In The Stuff of Thought, Pinker pitches himself as the broker of a scientific compromise between “linguistic determinism” and “extreme nativism.” The linguistic determinists argue that language is a prison for thought. The words we know define our knowledge of the world. Because Eskimos have more nouns for snow, they are able to perceive distinctions in snow that English speakers cannot. While Pinker deftly discredits extreme versions of this hypothesis, he admits that “boring versions” of linguistic determinism are probably accurate. It shouldn’t be too surprising that our choice of words can frame events, or that our vocabulary reflects the kinds of things we encounter in our daily life. (Why do Eskimos have so many words for snow? Because they are always surrounded by snow.) The language we learn as children might not determine our thoughts, but it certainly influences them.

Extreme nativism, on the other hand, argues that all of our mental concepts — the 50,000 or so words in the typical vocabulary — are innate. We are born knowing about carburetors and doorknobs and iPods. This bizarre theory, most closely identified with the philosopher Jerry Fodor, begins with the assumption that the meaning of words cannot be dissected into more basic parts. A doorknob is a doorknob is a doorknob. It only takes Pinker a few pages to prove the obvious, which is that each word is not an indivisible unit. The mind isn’t a blank slate, but it isn’t an overstuffed filing cabinet either.

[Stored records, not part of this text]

Estimated by a model fitted to DFT

3C-silicon carbide, diffusion of interstitial P, +3 charge state
functional: ML-r²SCAN
migration barrier: 2.48 eV

AlN (space group P63mc), vanadium migration by the interstitial mechanism, wurtzite, charge 0
functional: surrogate HSE06
migration barrier: 1.57 eV

orthorhombic hafnium oxide (space group No. 29), In atom occupying a Hf lattice site adjacent to a Fe atom occupying a Hf lattice site
functional: surrogate HSE06
remark: shallow levels aren't counted
E(2-/3-) - E_VBM: 3.57 eV

α-alumina, interstitial Be atom adjacent to an interstitial Be atom
functional: estimated HSE06
remark: shallow levels aren't counted
E(2+/0) - E_VBM: 6.24 eV

wurtzite GaN (space group P63mc), Ge on Ga's site next to Re on Ga's site
functional: ML-HSE06
remark: shallow levels aren't counted
E_CBM - E(2+/1+): 1.11 eV

ZrO2 (space group P21/c), Sb migration by the interstitial mechanism, monoclinic, charge +3
functional: surrogate r²SCAN
migration barrier: 2.41 eV

HfZrO4 (space group Pc), Be on Zr's site next to Ga on Hf's site, an ordered alloy
functional: surrogate HSE06
remark: shallow levels aren't counted
E(3-/5-) - E_VBM: 5.48 eV

monoclinic IGZO (space group No. 10), Zn-on-Ga antisite adjacent to an As atom occupying an O lattice site, ordered alloy
functional: ML-predicted HSE06
binding energy Eb for As_{O}⁵⁺ + Zn_{Ga}¹⁻ -> (As_{O}-Zn_{Ga})⁴⁺ (> 0 is attractive): 3.22 eV

diamond-cubic carbon, Mn–vacancy pair moving on the C sublattice, +2 charge state
functional: ML-r²SCAN
migration barrier: 7.64 eV

α-quartz silica, interstitial N atom adjacent to a Sn atom occupying a Si lattice site
functional: estimated HSE06
remark: shallow levels aren't counted
E(0/1-) - E_VBM: 3.64 eV

zinc-blende SiGe (space group F-43m), As on Si's site next to Pt on Si's site, an ordered alloy
functional: surrogate HSE06
binding energy Eb for EF at the VBM (> 0 is attractive): -0.06 eV

tetragonal hafnium silicate (space group No. 141), N atom occupying an O lattice site adjacent to a Mo atom occupying a Hf lattice site
functional: ML-estimated HSE06
remark: shallow levels aren't counted
E(2+/1+) - E_VBM: 1.19 eV

BN (space group F-43m), Si on B's site next to interstitial Ni
functional: ML-HSE06
remark: shallow levels aren't counted
E(0/1-) - E_VBM: 4.58 eV

bixbyite indium oxide, interstitial Be atom adjacent to a Ta atom occupying an In lattice site
functional: surrogate HSE06
binding energy Eb for Ta_{In}²⁺ + Be_{i}²⁺ + e⁻ -> (Ta_{In}-Be_{i})³⁺ (> 0 is attractive): -1 eV

zinc oxide, interstitial H atom adjacent to a Ge atom occupying a Zn lattice site
functional: surrogate HSE06
binding energy Eb for EF at the VBM (> 0 is attractive): -0.97 eV

MgO (space group Fm-3m), Re on Mg's site next to Ti on Mg's site
functional: surrogate HSE06
binding energy Eb for EF at the CBM (> 0 is attractive): 0.62 eV

2H-WS2 (space group P63/mmc), K on W's site next to Mn on W's site
functional: ML-estimated HSE06
remark: shallow levels aren't counted
E(1-/2-) - E_VBM: 0.75 eV

gallium arsenide, Cu atom occupying a Ga lattice site adjacent to a Cl atom occupying an As lattice site
functional: ML-estimated HSE06
binding energy Eb for Cl_{As}²⁺ + Cu_{Ga}²⁻ -> (Cl_{As}-Cu_{Ga})⁰ (> 0 is attractive): 1.81 eV

Si2N2O (space group Cmc21), In on Si's site next to N on O's site
functional: ML-predicted HSE06
binding energy Eb for In_{Si}⁰ + N_{O}⁰ -> (In_{Si}-N_{O})⁰ (> 0 is attractive): 0.94 eV

A-type lanthanum oxide, interstitial Fe atom adjacent to a Ta atom occupying a La lattice site
functional: ML-estimated HSE06
binding energy Eb for neutral pair from neutral constituents (> 0 is attractive): 0.87 eV

GeO2 (space group P3121), Mn migration by the interstitial mechanism, α-quartz, charge +3
functional: estimated r²SCAN
migration barrier: 0.36 eV

beta-Ga2O3 (space group C2/m), Al on Ga's site next to Mo on Ga's site
functional: ML-predicted HSE06
binding energy Eb for Al_{Ga}⁰ + Mo_{Ga}²⁺ -> (Al_{Ga}-Mo_{Ga})²⁺ (> 0 is attractive): -0.04 eV

ordered zincblende In0.5Ga0.5As, diffusion of interstitial W, +1 charge state
functional: estimated r²SCAN
migration barrier: 0.85 eV

diamond cubic Si (space group Fd-3m), F on Si's site next to Sb on Si's site
functional: estimated HSE06
binding energy Eb for F_{Si}⁰ + Sb_{Si}¹⁺ -> (F_{Si}-Sb_{Si})¹⁺ (> 0 is attractive): 1.13 eV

Machine-learning estimates, not calculations

magnesium (10$\bar{1}$1) on top of scandium niobate (110) by surrogate r2SCAN+rVV10 (remark: this method failed a lab check: work of separation) -> work of separation 1.07 J/m²
lutetium monosulfide (100) on top of lanthanum antimonide (100) by surrogate r2SCAN+rVV10 -> work of separation 0.81 J/m²
Pm-3m LuPd(111) on Fd-3m LiGa(110) by surrogate r2SCAN+rVV10 -> work of separation 2.04 J/m²
P63/mmc Mo2GaC(10-10) on Fm-3m AcH2(110) by surrogate r2SCAN+rVV10 -> work of separation 1.51 J/m²
LiGa (110) on top of scandium(III) sulfide (001) by surrogate r2SCAN+rVV10 (remark: this method failed a lab check: work of separation) -> work of separation 1.13 J/m²
La(001) on C(110) (diamond structure) by surrogate r2SCAN+rVV10 (remark: this method failed its lab check) -> work of separation 3.76 J/m²
SrSn$_{2}$As$_{2}$ (0001) on top of terbium monotelluride (100) by surrogate r2SCAN+rVV10 -> work of separation 0.52 J/m²
ruthenium (10$\bar{1}$0) on top of strontium fluoride (111) by surrogate r2SCAN+rVV10 (remark: this method failed a lab check: work of separation) -> work of separation 0.7 J/m²
Hf$_{3}$Ge$_{2}$ (100) on top of pentamolybdenum trisilicide (110) by surrogate r2SCAN+rVV10 -> work of separation 3.97 J/m²
Fm-3m ZrN(100) on Fd-3m Ca2Ta2O7(100) by surrogate r2SCAN+rVV10 (remark: this method failed a lab check: work of separation) -> work of separation 1.03 J/m²
NbRh$_{3}$ (110) on top of yttrium platinum antimonide (110) by surrogate r2SCAN+rVV10 (remark: this method failed a lab check: work of separation) -> work of separation 3.31 J/m²
vanadium phosphide (10$\bar{1}$0) on top of Nb$_{3}$Si$_{2}$ (100) by surrogate r2SCAN+rVV10 -> work of separation 3.17 J/m²
Ti$_{3}$B$_{4}$ (001) on top of silver indium sulfide (101) by surrogate r2SCAN+rVV10 (remark: this method failed a lab check: work of separation) -> work of separation 2.23 J/m²
platinum (111) on a lithium fluoride (001) substrate by surrogate r2SCAN+rVV10 (remark: this method failed a lab check: a work of adhesion's change between two substrates) -> work of separation 0.51 J/m²
titanium disilicide (010) (Fddd) on top of nickel(II) sulfide (02$\bar{2}$1) by surrogate r2SCAN+rVV10 -> work of separation 2.39 J/m²
rhombohedral lanthanum aluminate (10$\bar{1}$4) on top of beryllium selenide (100) by surrogate r2SCAN+rVV10 -> work of separation 1.54 J/m²
P42/nmc ZrO2(101) on P-31m InSiTe3(0001) by surrogate r2SCAN+rVV10 -> work of separation 0.35 J/m²
Cu$_{3}$Al (100) on top of beryllium oxide (10$\bar{1}$0) by surrogate r2SCAN+rVV10 (remark: this method failed a lab check: work of separation) -> work of separation 1.11 J/m²
molybdenum (111) on top of diiridium phosphide (110) by surrogate r2SCAN+rVV10 -> work of separation 4.81 J/m²
silica (001) (I$\bar{4}$2d) on top of CaZn$_{2}$As$_{2}$ (0001) by surrogate r2SCAN+rVV10 -> work of separation 1.11 J/m²
C2/m Nb6C5(11-1) on P63/mmc AuSn(10-10) by surrogate r2SCAN+rVV10 -> work of separation 2.44 J/m²
nickel disilicide (111) on top of bismuth oxychloride (001) by surrogate r2SCAN+rVV10 (remark: this method failed a lab check: work of separation) -> work of separation 0.29 J/m²
silver subfluoride (10$\bar{1}$0) on top of indium nitride (11$\bar{2}$0) by surrogate r2SCAN+rVV10 (remark: this method failed a lab check: work of separation) -> work of separation 1.66 J/m²
TbHg (100) on top of nickel monoboride (010) by surrogate r2SCAN+rVV10 -> work of separation 3.16 J/m²
ruthenium aluminide (110) on a rock salt-structured tantalum nitride (110) substrate by surrogate r2SCAN+rVV10 (remark: this method has passed no lab check, and failed one on pairs that react) -> work of separation 4.24 J/m²
nickel subsulfide (01$\bar{1}$2) on top of silver (100) by surrogate r2SCAN+rVV10 -> work of separation 1.91 J/m²
ditantalum nitride (0001) on top of tantalum borate (110) by surrogate r2SCAN+rVV10 (remark: this method failed a lab check: work of separation) -> work of separation 3.17 J/m²
PdCu$_{3}$ (100) on top of hafnium trisulfide (001) by surrogate r2SCAN+rVV10 (remark: this method failed a lab check: work of separation) -> work of separation 1.45 J/m²
TiAl(101) on Sc-ended ScB2(0001) (aluminium diboride structure) by surrogate r2SCAN+rVV10 (remark: this method has passed no lab check, and failed one on pairs that react) -> work of separation 3.08 J/m²
indium bismuthide (001) on top of dititanium nitride (110) by surrogate r2SCAN+rVV10 -> work of separation 2.66 J/m²
vanadium diboride (10$\bar{1}$1) on top of YGe$_{3}$ (010) by surrogate r2SCAN+rVV10 -> work of separation 2.75 J/m²
TiRu (100) on top of hafnium dihydride (101) by surrogate r2SCAN+rVV10 -> work of separation 3.62 J/m²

So what is Pinker’s solution? He advocates the middle ground of “conceptual semantics,” in which the meaning of our words depends on an underlying framework of basic cognitive concepts. (As Pinker admits, he owes a big debt to Kant.) The tenses of verbs, for example, are shaped by our innate sense of time. Nouns are constrained by our intuitive notions about matter, so that we naturally parcel things into two different categories, objects and substances (pebbles versus applesauce, for example, or, as Pinker puts it, “hunks and goo”). Each material category comes with a slightly different set of grammatical rules. By looking at language from the perspective of our thoughts, Pinker demonstrates that many seemingly arbitrary aspects of speech, like that hunk and goo distinction, aren’t arbitrary at all: They are byproducts of our evolved mental machinery.

Pinker tries hard to make this tour of linguistic theory as readable as possible. He uses the f-word to explore the topic of transitive and intransitive verbs. He clarifies indirect speech by examining a scene from “Tootsie,” and Lenny Bruce makes so many appearances that he should be granted a posthumous linguistic degree. But profanity from Lenny Bruce can’t always compensate for the cryptic vocabulary and long list of competing ‘isms. Sometimes, the payoff can be disappointing. After a long chapter on curse words — this book deserves an “explicit content” warning — Pinker ends with the banal conclusion that swearing is “connected with negative emotion.” I don’t need conceptual semantics to tell me that.

The Stuff of Thought concludes with an optimistic gloss on the power of language to lead us out of the Platonic cave, so that we can “transcend our cognitive and emotional limitations.” It’s a nice try at a happy ending, but I don’t buy it. The Stuff of Thought, after all, is really about the limits of language, the way our prose and poetry are bound by innate constraints we can’t even comprehend. Flaubert was right: “Language is a cracked kettle on which we beat out tunes for bears to dance to, while all the time we long to move the stars to pity.”